In today's blog, I will talk about the assumptions behind the idea of a field. I use the concept of a field in the proof for the Division Algorithm for Polynomials.
Definition 1: Ring
A ring R is a nonempty set with two binary operations: addition (a + b) and multiplication (ab).
It has the following properties:
1. Commutative Rule for Addition: a + b = b + a
2. Associative Rule for Addition: (a + b) + c = a + (b + c)
3. Additive Identity: there exists a value 0 ∈ R such that a + 0 = a for all a ∈ R
4. Additive Inverse: for all elements a ∈ R, there exists a value -a ∈ R such that a + -a = 0.

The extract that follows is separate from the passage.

{"compound": "MgAg2GeO4", "space_group": "I-4", "method": "DFT-PBEsol", "lowest zone-center optical phonon frequency (negative if imaginary) [cm-1]": 26.99}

5. Associative Rule for Multiplication: a(bc) = (ab)c
6. Distributive Rule: a(b + c) = ab + ac and (b + c)a = ba + ca
Definition 2: Commutative Ring
A ring that has the following additional property:
7. Commutative Rule for Multiplication: ab = ba
Definition 3: Field
A field is a commutative ring R with unity in which every nonzero element is a unit.
It has all the properties of a commutative ring plus:
8. Multiplicative Identity (unity): there exists a value 1 ∈ R such that such that a * 1 = a for all a ∈ R
9. Multiplicative Inverse (every nonzero element is a unit): for all nonzero elements a ∈ R, there exists an inverse a-1 ∈ R such that a*a-1 = 1.

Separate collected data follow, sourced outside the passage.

First-principles data

Task: estimate the r²SCAN result for orthorhombic ScTaPd₂Ga₂ [Pmc2₁].
Answer: density 9.742 g/cc, average nearest-neighbour interatomic distance 2.596 Å, lattice parameter a 4.097 Å, b 7.670 Å, c-axis lattice parameter 6.272 Å and average distance from the Pd site to its first coordination shell 2.766 Å

Q: What does PBEsol give for trigonal Ni₂SSe [P3m1]?
A: The density is 5.710 g/cc, the average nearest-neighbour interatomic distance is 2.175 Å, the lattice parameter a is 3.627 Å, the c-axis lattice parameter is 5.831 Å and the average nearest-neighbor distance at the 4-coordinate Ni site is 2.221 Å.

Q: What does PBEsol give for orthorhombic Sn₄S₂SeTe [Pmmm]?
A: The density is 5.896 g/cc, the average nearest-neighbour interatomic distance is 2.940 Å, the lattice parameter a is 4.196 Å, the b is 5.960 Å, the c-axis lattice parameter is 8.395 Å and the average nearest-neighbor distance at the 6-coordinate Sn site is 2.972 Å.

Task: estimate the PBEsol result for paraelectric LiNbO3 [R-3c].
Answer: density 4.642 g/cc, average nearest-neighbour interatomic distance 1.972 Å, lattice parameter a 5.184 Å, c-axis lattice parameter 13.64 Å and shortest interatomic distance involving Nb 1.979 Å
Experiment gives it a = 5.138, c = 13.499 Å (diffraction). Experiment gives LiNbO3 (ilmenite, R3c) a density of 4.628 g/cm³ (single crystal).

Task: estimate the PBE result for rhombohedral HfZr₄S₁₀ [R3̄m].
Answer: density 4.693 g/cc, average nearest-neighbour interatomic distance 2.701 Å, lattice parameter a 4.420 Å, c-axis lattice parameter 54.21 Å and average nearest-neighbor distance at the 4-coordinate S site 2.708 Å

Q: What does PBEsol give for orthorhombic MgHfNb₂ [Pmm2] (pressure: 8 GPa)?
A: The density is 8.996 g/cc.

Q: What does PBE give for cubic FeSi [Fm3̄m] (remark: not the ground state)?
A: The density is 5.320 g/cc, the average nearest-neighbour interatomic distance is 2.357 Å, the lattice parameter a is 4.714 Å and the shortest interatomic distance involving Fe is 2.357 Å.
As measured, FeSi (P213) has a density of 6.1 g/cm³ (300 K).

Task: estimate the PBE result for rhombohedral TiNbN₂ [R3̄m].
Answer: density 6.876 g/cc and average nearest-neighbour interatomic distance 2.147 Å

Q: What does r²SCAN give for antifluorite Mg₂Sn [Fm3̄m]?
A: The density is 3.614 g/cc, the average nearest-neighbour interatomic distance is 2.923 Å, the lattice parameter a is 6.750 Å and the average nearest-neighbor distance at the 8-coordinate Sn site is 2.923 Å.
Experimentally, it has a density of 3.53 g/cm³ (antifluorite) and a = 6.763 Å (fluorite type).

Task: estimate the PBE result for FePt [R-3m].
Answer: density 14.72 g/cc, average nearest-neighbour interatomic distance 2.697 Å, lattice parameter a 2.734 Å, c-axis lattice parameter 13.12 Å and average nearest-neighbor distance at the 12-coordinate Pt site 2.716 Å
In experiments on FePt (tetraferroplatinum, P4/mmm), the density is 15.07 g/cm³.

Q: What does PBEsol give for orthorhombic RbInPdO₃ [Imm2]?
A: The density is 6.932 g/cc, the average nearest-neighbour interatomic distance is 2.092 Å, the lattice parameter a is 3.363 Å, the b is 4.091 Å, the c-axis lattice parameter is 12.35 Å and the average nearest-neighbor distance at the 3-coordinate In site is 2.189 Å.

Q: What does r²SCAN give for rhombohedral Ga₇P₂As₅ [R3m]?
A: The density is 4.983 g/cc, the average nearest-neighbour interatomic distance is 2.411 Å, the lattice parameter a is 3.963 Å, the c-axis lattice parameter is 67.96 Å and the average nearest-neighbor distance at the 4-coordinate Ga site is 2.427 Å.

Task: estimate the PBEsol result for rhombohedral CoFe [R3̄m].
Answer: density 8.811 g/cc, average nearest-neighbour interatomic distance 2.475 Å, lattice parameter a 2.490 Å, c-axis lattice parameter 12.09 Å and average nearest-neighbor distance at the 12-coordinate Fe site 2.482 Å
Measurements on CoFe (wairauite, Pm-3m) find a density of 8.23 g/cm³ (calculated from X-ray cell).

Task: estimate the PBE result for monoclinic In₃BN₄ [Pm].
Answer: density 6.417 g/cc, average nearest-neighbour interatomic distance 1.875 Å, lattice parameter a 5.379 Å, b 3.400 Å, c-axis lattice parameter 5.820 Å and β (conventional cell) 91.16 degrees

Task: estimate the r²SCAN result for monoclinic In₅Al₃N₈ [C2/m].
Answer: density 7.214 g/cc, average nearest-neighbour interatomic distance 2.163 Å, lattice parameter a 10.95 Å, b 6.292 Å, c-axis lattice parameter 5.431 Å and β (conventional cell) 109.3 degrees

Q: What does r²SCAN give for monoclinic Cd₂SSe [Cm] (Cm ordering, 56% unlike pairs)?
A: The density is 5.137 g/cc, the average nearest-neighbour interatomic distance is 2.575 Å, the lattice parameter a is 15.70 Å, the b is 4.255 Å, the c-axis lattice parameter is 10.11 Å and the β (conventional cell) is 105.3 degrees.

Task: estimate the PBEsol result for trigonal Ge₃C [P3m1].
Answer: density 5.581 g/cc, average nearest-neighbour interatomic distance 2.145 Å, lattice parameter a 3.611 Å, c-axis lattice parameter 12.12 Å and average nearest-neighbor distance at the 4-coordinate C site 2.121 Å

Task: estimate the PBE result for rhombohedral AgNiAsBr [R3m].
Answer: density 6.587 g/cc, average nearest-neighbour interatomic distance 2.529 Å, lattice parameter a 3.578 Å, c-axis lattice parameter 21.93 Å and average nearest-neighbor distance at the 4-coordinate Br site 2.618 Å

Task: estimate the PBE result for wurtzite InSb [P63mc].
Answer: density 5.397 g/cc, average nearest-neighbour interatomic distance 2.868 Å, lattice parameter a 4.675 Å, c-axis lattice parameter 7.690 Å and average nearest-neighbor distance at the 4-coordinate In site 2.870 Å
In the lab, InSb (P63mc) shows a = 4.571, c = 7.522 Å (nanostructure, X-ray diffraction). In the lab, InSb (zincblende, F-43m) shows a density of 5774 kg/m³ (300 K).

Q: What does rev-vdW-DF2 give for MoO₃-II [P2₁/m]?
A: The density is 4.683 g/cc, the average nearest-neighbour interatomic distance is 1.770 Å, the lattice parameter a is 3.901 Å, the b is 3.703 Å, the c-axis lattice parameter is 7.263 Å and the β (conventional cell) is 103.4 degrees.
Measurements on it find a = 3.954, b = 3.687, c = 7.095 Å (on the paper's own axes). Measurements on MoO3 (molybdite, Pnma) find a density of 4.71 g/cm³ (299 K, X-ray density).

Q: What does rev-vdW-DF2 give for SnBi4Te7 [P-3m1]?
A: The density is 7.460 g/cc, the average nearest-neighbour interatomic distance is 3.124 Å, the lattice parameter a is 4.438 Å, the c-axis lattice parameter is 24.11 Å and the average nearest-neighbor distance at the 6-coordinate Sn site is 3.170 Å.
Measurements on it find a = 4.404, c = 24.067 Å (powder X-ray diffraction).

Task: estimate the PBEsol result for orthorhombic Hf₃MoN₄ [Cmmm].
Answer: density 12.93 g/cc, average nearest-neighbour interatomic distance 2.209 Å, lattice parameter a 6.272 Å, b 8.910 Å, c-axis lattice parameter 3.160 Å and average nearest-neighbor distance at the 6-coordinate Mo site 2.255 Å

Task: estimate the PBEsol result for Cs2LiIrC6N6 [Fm-3m] (+2.4% biaxial strain in the (001) plane).
Answer: density 3.267 g/cc, average nearest-neighbour interatomic distance 1.615 Å, shortest center-to-vertex distance in the C coordination polyhedron 1.172 Å, maximum first-shell bond length around carbon 1.174 Å and strain along the (001) plane normal -1.235 %

Q: What does PBEsol give for monoclinic Sc₃AlO₆ [Cm]?
A: The density is 3.825 g/cc, the average nearest-neighbour interatomic distance is 1.965 Å, the lattice parameter a is 11.33 Å, the b is 3.074 Å, the c-axis lattice parameter is 6.675 Å and the β (conventional cell) is 105.6 degrees.

Task: estimate the rev-vdW-DF2 result for monoclinic Zn₅Mg₃O₈ [C2/m] (pressure: 1 GPa).
Answer: density 5.629 g/cc, average nearest-neighbour interatomic distance 2.126 Å and average nearest-neighbor distance at the 4-coordinate Mg site 2.129 Å

Task: estimate the PBE result for monoclinic Hf₂TiVSe₈ [Pm].
Answer: density 5.867 g/cc, average nearest-neighbour interatomic distance 2.480 Å, lattice parameter a 5.286 Å, b 5.178 Å, c-axis lattice parameter 11.25 Å and β (conventional cell) 90.04 degrees

Q: What does PBEsol give for trigonal InCu₂GaO₄ [P3̄m1]?
A: The density is 6.338 g/cc, the average nearest-neighbour interatomic distance is 1.899 Å, the lattice parameter a is 3.137 Å, the c-axis lattice parameter is 11.54 Å and the average nearest-neighbor distance at the 6-coordinate In site is 2.146 Å.

Task: estimate the rev-vdW-DF2 result for hexagonal BP [P6₃/mmc].
Answer: density 2.174 g/cc, average nearest-neighbour interatomic distance 1.855 Å, lattice parameter a 3.212 Å, c-axis lattice parameter 7.143 Å and average nearest-neighbor distance at the 3-coordinate P site 1.855 Å
When BP (cubic, F-43m) is measured, the density is 2.97 g/cm³.

Q: What does PBE give for monoclinic Al₅NP₃As [Cm]?
A: The density is 2.797 g/cc, the average nearest-neighbour interatomic distance is 2.211 Å, the lattice parameter a is 19.78 Å, the b is 3.757 Å, the c-axis lattice parameter is 5.248 Å and the β (conventional cell) is 105.4 degrees.

Task: estimate the PBEsol result for rhombohedral ZrAg [R3̄m].
Answer: density 8.610 g/cc, average nearest-neighbour interatomic distance 2.964 Å, lattice parameter a 2.964 Å, c-axis lattice parameter 15.15 Å and shortest interatomic distance involving Ag 2.964 Å

Q: What does PBEsol give for rhombohedral InGaAl₂S₆ [R3]?
A: The density is 3.875 g/cc, the average nearest-neighbour interatomic distance is 2.401 Å, the lattice parameter a is 6.192 Å, the c-axis lattice parameter is 16.68 Å and the average nearest-neighbor distance at the 4-coordinate S site is 2.478 Å.

Task: estimate the PBE result for tetragonal ZnNb₂Se₆ [P4₂/mnm].
Answer: density 5.600 g/cc, average nearest-neighbour interatomic distance 2.560 Å, lattice parameter a 6.214 Å, c-axis lattice parameter 11.13 Å and average nearest-neighbor distance at the 6-coordinate Zn site 2.611 Å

1. The set of integers Z is a commutative ring with unity 1. [See here for more information on the integers]
2. The set Zn is a commutative ring with unity 1. [See here for more information on modular arithmetic]

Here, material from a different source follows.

[r2SCAN] LaMg2TaO6 (P42/n): cell volume per atom = 11.7 Å³ per atom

3. The set of 2x2 matrices with integer entries is a noncommutative ring with unity. [See here for more information on 2x2 matrices]
4. If p is prime, then the set Zp is a field. [See here for more information on modular arithmetic]
5. The set of rational numbers Q is a field.
6. The set of real numbers R is a field.
7. The set of complex numbers is a field. [See here for more information on complex numbers]
8. The set of Gaussian Integers is a ring. [See here for more information on Gaussian Integers]
9. The set of Eisenstein Integers is a ring. [See here for more information on Eisenstein Integers]